The great battle that followed, and all these operations covering several days, were called the Second Manassas. Some of the ground was identical with the first. Most of it lay beautifully for good tactical operations, and as the country was quite open much could be observed at considerable distances. When the enemy's masses began again pressing Stonewall on the 30th of August, Longstreet moved quickly up to support. Their dense columns had been left exposed to artillery fire from our position and Longstreet instantly saw it. Planting a battery in the road, the first shots, together with Jackson's incessant fire, began to tell.

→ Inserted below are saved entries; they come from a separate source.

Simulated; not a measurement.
{"formula": "YCo2Al2", "space_group": "I4/mmm", "property": "magnetic ground state among collinear orders", "method": {"name": "r²SCAN", "program": "dft", "known_error": "On metals of V to Ni other than oxides and halides in our tests, it told rightly whether a magnet has a net moment or is an antiferromagnet in 82 of 96, made strong magnets' net moments 14% too large on average, and gave moments to 13 of 22 that have no magnetic order. Its competing phases and elements may have used any of our builds. Put on one zero, their energies agreed within 0.13 meV per atom in nine of ten, but about one magnetic run in fifty ended in another state."}, "notes": ["The moments are spins alone, and a site's is that within a sphere whose radius is about 0.4 of its atom's shortest bond.", "r²SCAN puts the magnetic metals Cr, Fe and Co too low in energy beside many of their compounds, so one that has been made can seem unstable, most of all where that element is among its competing phases.", "Plain r²SCAN's moments in the antiferromagnetic metals that we tested were about right where the measured ones are large, but 1 to 2 μB too high where those are about 2 μB or less. Plain r²SCAN also gives moments, small or large, to many metals that have no magnetic order."], "caution": "Some of these results are doubtful; see the notes after them.", "values": {"magnetic_order": "antiferromagnetic", "kind_of_order_is_decided_in_this_method": true, "net_moment_μB_per_formula_unit": 0.0, "site_moments_μB": {"Co": [1.1, -1.1]}, "list_of_orders": [{"order": "the ground state's order (spins opposed in half of the Co–Co pairs at 3.98 Å and 3/4 at 4.00 Å)", "energy_meV_per_magnetic_atom": -47}, {"order": "spins opposed in half of the Co–Co pairs at 3.98 Å and half at 4.00 Å", "energy_meV_per_magnetic_atom": -35}, {"order": "spins opposed in all of the Co–Co pairs at 3.98 Å and half at 4.00 Å", "energy_meV_per_magnetic_atom": -24}, {"order": "spins opposed in none of the Co–Co pairs at 3.98 Å and all at 4.00 Å (0.8 μB on Co)", "energy_meV_per_magnetic_atom": -23}, {"order": "parallel spins (0.4 μB on Co)", "energy_meV_per_magnetic_atom": 0}]}, "structure": {"cell": {"a": 4.032, "c": 9.936}, "sites": [["Y", "2a", 0, 0, 0], ["Co", "4e", 0, 0, 0.3908], ["Al", "4d", 0, 0.5, 0.25]], "relaxed_in": "r²SCAN", "starting_structure": "a calculated one from the Alexandria database"}, "ground_state": {"method": "r²SCAN", "program": "dft", "energy_above_hull_meV_per_atom": 110}, "notes_on_the_results": {"notes": ["By their coarse meshes of k-points, the list's energies can be several meV off.", "Spins are parallel out to 2.17 Å, and opposed in 3/4 of the Co–Co pairs at 3.99 Å and in half at 4.03 Å.", "This is the lowest state found from 11 collinear starts. The list's distances and energies, per Co, are from rougher runs with fewer k-points, on the structure relaxed from parallel spins. With the two compared states relaxed and with the full k-points, this state lies 51 meV per Co below parallel spins. The list leaves out the state without moments, which lies at +7.6.", "In its magnetic order, a distortion strains the crystal by up to 0.8%, which is averaged out in the structure that is given."]}}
0.5904, 0.7012], ["Y", 0.5202, 0.7976, 0.6746], ["O", 0.1639, 0.6577, 0.9058], ["Y", 0.3969, 0.3882, 0.6716], ["O", 0.0661, 0.3992, 0.6916], ["Ga", 0.5248, 0.1924, 0.9015], ["O", 0.9896, 0.9967, 0.9647], ["Ga", 0.2045, 0.2479, 0.8218], ["O", 0.5117, 0.4957, 0.9615], ["O", 0.8316, 0.6652, 0.9631], ["Ga", 0.4743, 0.4626, 0.7838], ["Y", 0.4587, 0.6565, 0.8658], ["O", 0.3271, 0.1604, 0.9641], ["O", 0.2779, 0.6565, 0.8429], ["O", 0.8532, 0.1841, 0.8596], ["O", 0.0832, 0.7813, 0.8506], ["Ga", 0.9899, 0.8364, 0.9498], ["Ga", 0.7833, 0.29, 0.9446], ["O", 0.6775, 0.8421, 0.6397], ["Y", 0.236, 0.0013, 0.6691], ["O", 0.7622, 0.2942, 0.6909], ["Ga", 0.7069, 0.1513, 0.7195], ["O", 0.653, 0.1411, 0.9189], ["O", 0.0431, 0.8911, 0.6966], ["O", 0.9602, 0.1019, 0.6882], ["O", 0.505, 0.5687, 0.8228], ["O", 0.115, 0.3553, 0.8158], ["O", 0.4995, 0.3954, 0.7465], ["O", 0.3107, 0.6592, 0.9628], ["O", 0.9707, 0.5457, 0.8025], ["O", 0.852, 0.0634, 0.8081], ["Ga", 0.268, 0.488, 0.7325], ["O", 0.1631, 0.8477, 0.9637], ["Ga", 0.0088, 0.5205, 0.9253], ["Y", 0.5999, 0.0058, 0.7934], ["Y", 0.5148, 0.2763, 0.8305], ["O", 0.481, 0.987, 0.9634], ["O", 0.6717, 0.6557, 0.904]]}, "definitions": "The barrier for holes is the channel's valence edge less the insulator's, and that for electrons is the insulator's conduction edge less the channel's. By our own rule, the glass's valence edge passes over one filled level for every 20 anions, which in oxides usually puts it 0.2 to 0.7 eV under the highest, and with nitrogen can put it further. Its conduction edge passes over up to as many empty levels that are spread over fewer than ten atoms.", "run_times": ["r²SCAN and HSE06 on the channel's crystal (8 atoms): 8 s on 16 vCPUs (Intel Xeon).", "melt, quench and vibrations of the glass with PET-MAD, 6 runs (115 atoms): 2,493 to 2,581 s each on 4 vCPUs (AMD EPYC).", "r²SCAN relaxation of the glass in the DFT code, 6 runs (115 atoms): 159 to 598 s each on 16 vCPUs (AMD EPYC, Intel Xeon).", "levels of the glass in the DFT code, once with HSE06 and twice with dielectric-dependent PBE0, 6 runs (115 atoms): 374 to 650 s each on 16 vCPUs (AMD EPYC).", "melt and quench of the insulator on the channel with PET-MAD, 10 runs (290 atoms): 979 to 1,820 s each on 16 vCPUs (AMD EPYC, Intel Xeon).", "r²SCAN relaxation of the stack in the DFT code, 10 runs (386 atoms): 219 to 975 s each on 16 vCPUs (Intel Xeon)."]}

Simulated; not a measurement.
{"series": "Thermal ALD on RuAl(100) with Al(CH3)3", "what_changes": "the metal's precursor", "about": "These values are gathered from the members' own records, and the series may have further members that aren't given here. A pair of members is compared in the methods that have both. The methods disagree on it if two put it in opposite orders, each by more than any stated margin, and it's otherwise too close to tell if one is within that margin. Signs are counted likewise. A percentage is null where the mean size is within the margin. Agreement between methods doesn't show that they're right.", "quantities": [{"quantity": "the lowest temperature at which the film grows, limited or not, in K", "methods_and_checks": ["Our own mean-field simulations of thermal ALD on one face of the film, every 25 °C from 50 to 650 °C, with rate constants from plane-wave DFT: rev-vdW-DF2's structures and vibrations, and each functional's single points. Doses are 10 Pa of the precursor for 2 s and 100 Pa of each co-reactant for 10 s. optB88-vdW is close kin to rev-vdW-DF2, and RPBE has no dispersion, which can give a molecule a false barrier to landing. The model has only the film's own surface and buries free carbon only where a quantity says so, so it can miss the decomposition that ends a real window. It assumes that by-products never return, so that an uphill cycle can run, that a dose of Si or B limits itself, and that just one layer of a compound film can react in a cycle, and mixes freely. It also assumes that H and a co-reactant's own species don't crowd the precursor's, though in DFT's layers they do. Many windows rest on that, so a note gives rev-vdW-DF2's value with shared crowding where it differs. Each cycle has its own list of steps, whose choice can change a carbon-bearing precursor's growth hundreds of times, and decide whether there is any. A full layer can jam, since a step's products need their whole size in it, which can give a false lack of growth. Growth can be very sensitive to those sizes: making one residue 7% smaller cut one cycle's a hundredfold, and giving fragments that differ only in H their own sizes, in place of one, moved some onsets by over 200 K, in several functionals alike. Growth counts as the film's where it's near its composition, the precursor doesn't go on depositing with its residues, and no one foreign solid stays favoured, with over one atom a nm² of its foreign elements on the face, through all the doses (in unlimited growth, the precursor's). One usually is after some dose, so a real film may be impure. All four functionals put every checked deposition from a halide, a carbonyl or RuO4 too far uphill, by about half of its enthalpy's mean size, so a lack of growth, or etching, may be false even where they agree. This model missed our pass mark against published processes (70% of each outcome right, and temperatures within 50 K, better than guessing their median and 75% in order). So did an earlier version, whose cases guided its changes. It ran at its own doses, on flat faces, and is fitted to no case, but wasn't built blind to any. Growth counted, self-limited or not, at any temperature that the paper tried, unless one foreign solid stayed favoured. The figures are rev-vdW-DF2's. Its new cases are too few for a pass. Of 6 processes that grew the metal, it grew it in 3, but all of those are just old cases with one more dose. In 6 that grew an oxide or a nitride, it grew no metal, but nothing else either. For 7 precursors, its temperatures of decomposition were a mean 226 K from the published ones (43% of the absolute temperature; +162 K with its sign), or 123 K (24%; +37 K) if their carbon can become graphite, against 85 K for guessing their median. Many of the published 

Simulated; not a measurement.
{"material": "amorphous Al₆₁Mg₁₇B₁₄Si₈ oxide", "nominal_atomic_percent": {"Al": 24.85, "B": 5.7, "Mg": 6.92, "O": 59.27, "Si": 3.26}, "how_its_cells_were_made": "The learned potential PET-MAD-S 1.6 cooled 6 melts of about 98 atoms (starting temperature 3300 to 3700 K) at 92 to 100 K/ps, with its pressure corrected to DFT's, to 45% of their starting temperature, and then to 300 K in a few ps. VASP, in r²SCAN+rVV10 without spin, then relaxed each glass's atoms and volume at 0 K. Springs kept the hot anions from pairing. So fast a quench leaves more disorder than a real glass has, and the composition may really crystallise or unmix.", "cells": 6, "density": {"method": "The volume that VASP's r²SCAN+rVV10 gave after the learned potential's quench.", "known_error": "It was 4% from the measured density (root mean square) in 45 oxide glasses and dense films.", "g_per_cm3": 2.88}, "thermal_conductivity": {"method": "Calculated by the harmonic theory of Allen and Feldman, in r²SCAN+rVV10 without spin, by our plane-wave PAW DFT code. That relaxed each cell's atoms again at its volume, to 0.003 eV/Å, and found its force constants by perturbation theory, at 500 eV and Γ. They were interpolated to 4×4×4 wavevectors, with the long-ranged forces of the Born charges. A mode's diffusivity sums its couplings to the others by the heat flux, and we gave that sum's delta function a Gaussian's standard deviation of 1.5 to 1.6 meV, which is four spacings of the lower half of the modes. The modes have Bose–Einstein statistics, and the structure is frozen at every temperature. Anharmonicity, the long free paths of sound waves, any electrons' heat and a film's interfaces are left out.", "known_error": "It usually reads low, and it failed its check on films. For about 55 bulk oxide glasses at room temperature, it gave a median 0.8 of the measured value, and 0.65 to 1.1 for eight in ten. About a quarter of those were measured as diffusivities, which we multiplied by our own heat capacities. For 19 oxide and nitride films the median was 0.8 too, but that range was 0.5 to 1.6, and it predicted the changes between one laboratory's films no better than assuming none. In–Zn and In–Ga–Zn oxides read 0.45 to 0.75, and no oxide of Hf or Zr could be checked. Other temperatures are nearly unchecked, and the cold values can be much lower still, as Si₃N₄'s was at 100 K.", "numerical_tests": "In tests on three to fourteen oxide cells each, other k-points, a higher cutoff or HSE06 moved the value at 300 K by under 2%. Twice the atoms moved Al₂O₃'s by 2%, and SiO₂'s by −1 ± 8%. VASP's force constants, with our own sum, agreed within 3% in two cells.", "at_300_k_w_per_m_k": 1.23, "its_standard_error_over_the_cells": 0.02, "by_cell_at_300_k_w_per_m_k": {"1": 1.27, "2": 1.21, "3": 1.25, "4": 1.27, "5": 1.17, "6": 1.23}, "thermal_diffusivity_at_300_k_mm2_per_s": 0.529, "by_temperature_w_per_m_k": {"100 K": 0.519, "150 K": 0.789, "200 K": 0.988, "250 K": 1.13, "300 K": 1.23, "400 K": 1.37, "500 K": 1.44, "600 K": 1.49}}, "minimum_thermal_conductivity": {"method": "Cahill and Pohl's formula, for comparison, with the speeds of sound from Voigt's averages of VASP's r²SCAN+rVV10 elastic constants. For those a learned potential proposed how the ions follow a strain.", "known_error": "For about 75 oxides and nitrides, the value at 300 K was a median 1.0 times the measured one, and 0.7 to 1.6 for eight in ten. Such cells' Young's moduli average about a fifth under the measured ones, so the speeds are probably a tenth low.", "longitudinal_and_transverse_speeds_km_per_s": [7.28, 4.02], "at_300_k_w_per_m_k": 1.3, "at_high_temperature_w_per_m_k": 1.7}, "thermodynamics": {"method": "Our harmonic sums over the same r²SCAN+rVV10 modes of our DFT code, at constant volume.", "known_error": "They weren't checked against measurements. They leave out anharmonicity, expansion, the glass transition and the configurational entropy.", "heat_capacity_j_per_g_k": {"100 K": 0.251, "150 K": 0.427, "200 K": 0.581, "250 K": 0.707, "300 K": 0.809, "400 K": 0.954, "500 K": 1.05, "600 K": 1.11}, "vibrational_entropy_at_300_k_j_per_k_and_mole_of_atoms": 13.5, "zero_point_energy_mev_per_atom": 95.7}, "vibrations": {"method": "Our sums over the same harmonic r²SCAN+rVV10 modes and Allen–Feldman diffusivities of our DFT code, with the cells pooled. A participation ratio is 1 where all atoms share a mode's energy equally.", "known_error": "They weren't checked against measurements. In four cells of various glasses, VASP's wavenumbers agreed within about 5 cm⁻¹ (root mean square). So small a cell describes the lowest band poorly, and overstates a localised mode's participation ratio.", "columns": ["per cent of the modes", "their mean diffusivity in mm²/s", "per cent of the conductivity at 300 K", "their mean participation ratio at Γ", "per cent of the infrared intensity at Γ, by the Born charges of every cell"], "by_wavenumber_per_cm": {"0 to 100": [3.1, 1.155, 10.6, 0.38, 0.4], "100 to 200": [11.5, 0.709, 23.5, 0.46, 1.8], "200 to 300": [14.3, 0.622, 23.7, 0.47, 3.8], "300 to 400": [13.8, 0.546, 18.0, 0.47, 7.5], "400 to 500": [11.4, 0.463, 10.9, 0.44, 9.2], "500 to 600": [10.2, 0.327, 5.8, 0.38, 12.0], "600 to 700": [9.7, 0.254, 3.5, 0.34, 13.8], "700 to 800": [8.6, 0.221, 2.2, 0.26, 14.4], "800 to 900": [6.5, 0.208, 1.2, 0.18, 10.6], "900 to 1000": [4.0, 0.131, 0.4, 0.09, 5.2], "1000 to 1100": [2.7, 0.094, 0.1, 0.06, 4.5], "1100 to 1200": [1.1, 0.09, 0.0, 0.04, 3.4], "1200 to 1300": [1.0, 0.08, 0.0, 0.04, 4.3], "1300 to 1400": [1.0, 0.083, 0.0, 0.03, 3.9], "1400 to 1500": [0.7, 0.073, 0.0, 0.03, 3.2], "1500 to 1600": [0.3, 0.047, 0.0, 0.02, 1.9]}}, "dielectric_response": {"method": "Perturbation theory in r²SCAN+rVV10 by our DFT code, on a shifted 2×2×2 mesh, with the ions' part from the harmonic modes at Γ. One soft mode can dominate that part in a cell, so these are medians over every cell.", "known_error": "These weren't themselves checked against measurements. In 356 oxide cells both constants were a median 2% above those of a method in VASP, whose static constant erred by about 25% against measured oxides. That one was 1.6 to 1.8 times too high for five of nine films with much La or Zr, and only 0.4 to 0.6 of the four highest measured constants, those of Nb₂O₅, SrTa₂O₆, LaLuO₃ and a bismuth borate.", "electronic_dielectric_constant": 2.65, "static_dielectric_constant": 7.51, "mean_born_charges_e": {"Al": 2.71, "B": 2.13, "Mg": 2.07, "O": -1.76, "Si": 3.06}}, "run_times": ["r²SCAN+rVV10 relaxation, perturbation theory with a field and Allen–Feldman sums in our DFT code, 6 runs (96 to 101 atoms): 307 to 356 s each on 16 vCPUs (AMD EPYC)."]}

We were near enough to see some wavering in the blue masses, then halt, and then a flight back to cover. But it was all up with John Pope. No rest was given his army. Longstreet started every man of us to his division to push them into attack, and soon everything was hotly engaged. The easy, rounded ridges ran at right angles to the turnpike, and over these infantry and artillery poured in pursuit. The artillery would gallop furiously to the nearest ridge, limber to the front, deliver a few rounds until the enemy were out of range, and then a gallop again to the next ridge. And thus it went on until black darkness stopped operations—the enemy defeated at all points and hastening back to the Potomac. Many prisoners, guns, colors, small arms, and large quantities of stores and equipments fell into our hands.

J. E. B. Stuart was highly tickled at his capture of Pope's wagon and personal effects, including a very fine uniform.

Losses on both sides were heavy. Alas! the butcher's bill is always to be paid after these grand operations, and at Manassas especially there were some splendid young lives laid down for our cause and our homes.

Longstreet was seen at his best during the battle. His consummate ability in managing troops was well displayed that day and his large bodies of men were moved with great skill and without the least confusion.

As General C. M. Wilcox was moving forward at the head of his brigade in the open field, he was attracted by the waving of a handkerchief at some little distance. He found time to go to the spot and there mortally wounded was a Federal general, Wilcox's old army friend, who had recognized the Confederate as he passed and wanted to say farewell. His soul soon took flight and his body was cared for by his old-time comrade—the name is forgotten.

Wilcox told me that he once officiated at a christening with D. N. Couch, afterwards a Federal major-general. Wilcox's baptismals were Cadmus Marcellus, and Couch's Darius Narcissus. It is said that when these sonorous designations reached the parson's ear he almost dropped the baby in round-eyed astonishment!

N. G. Evans ("Shank" Evans) had two brigades with Longstreet and was a rather marked character. A regular soldier, he had served well in Mexico, and at Manassas, on July 21, had done exceedingly well with a small command, a good eye, and quick decision. It was he, too, that commanded at Ball's Bluff on the upper Potomac when Baker attempted to take it with a fine regiment and lost some 800 men. Baker was Senator from Oregon and only a few days before had addressed the United States Senate in full uniform in farewell. It was forever, for he died with hundreds of his men in the waters of the Potomac. Evans was difficult to manage and we found him so. He had a Prussian orderly, with a wooden vessel holding a gallon of whiskey always strapped on his back, and there was the trouble. At the little artillery fight he had on the Rappahannock, G. T. Anderson (Tige), commanding one of the Georgia brigades, was ordered by Evans to attack a powerful battery and silence it. In vain did Anderson explain that it was on the far side of a deep river and that without a bridge his infantry could not get to it. Evans would not listen to reason and Anderson came to me. Of course he was told to make no such attempt, and I proceeded to hunt up Evans, finding him under a tree, too near his "Barrelita," as he called his whiskey holder. But he had to listen and comply. In the progress of the campaign after the Manassas battle he became so unruly as to arrest without reason Hood, one of his brigadiers, and Longstreet had to get him out of the way in some manner. He disappeared afterwards from field work and I don't know his end. He had been a very brave, experienced cavalry officer. Anderson's indignation at the impossibility of the order to take the battery was highly amusing.

In the early part of the march against Pope we made a bivouac near where some Federal cavalry were reported to have been prowling. The enemy had no troops near by to disturb us except this body of horse. It was therefore thought prudent to post a regiment at the cross-road which would warn our camps. General Toombs was ordered to detail one and I saw that it was posted.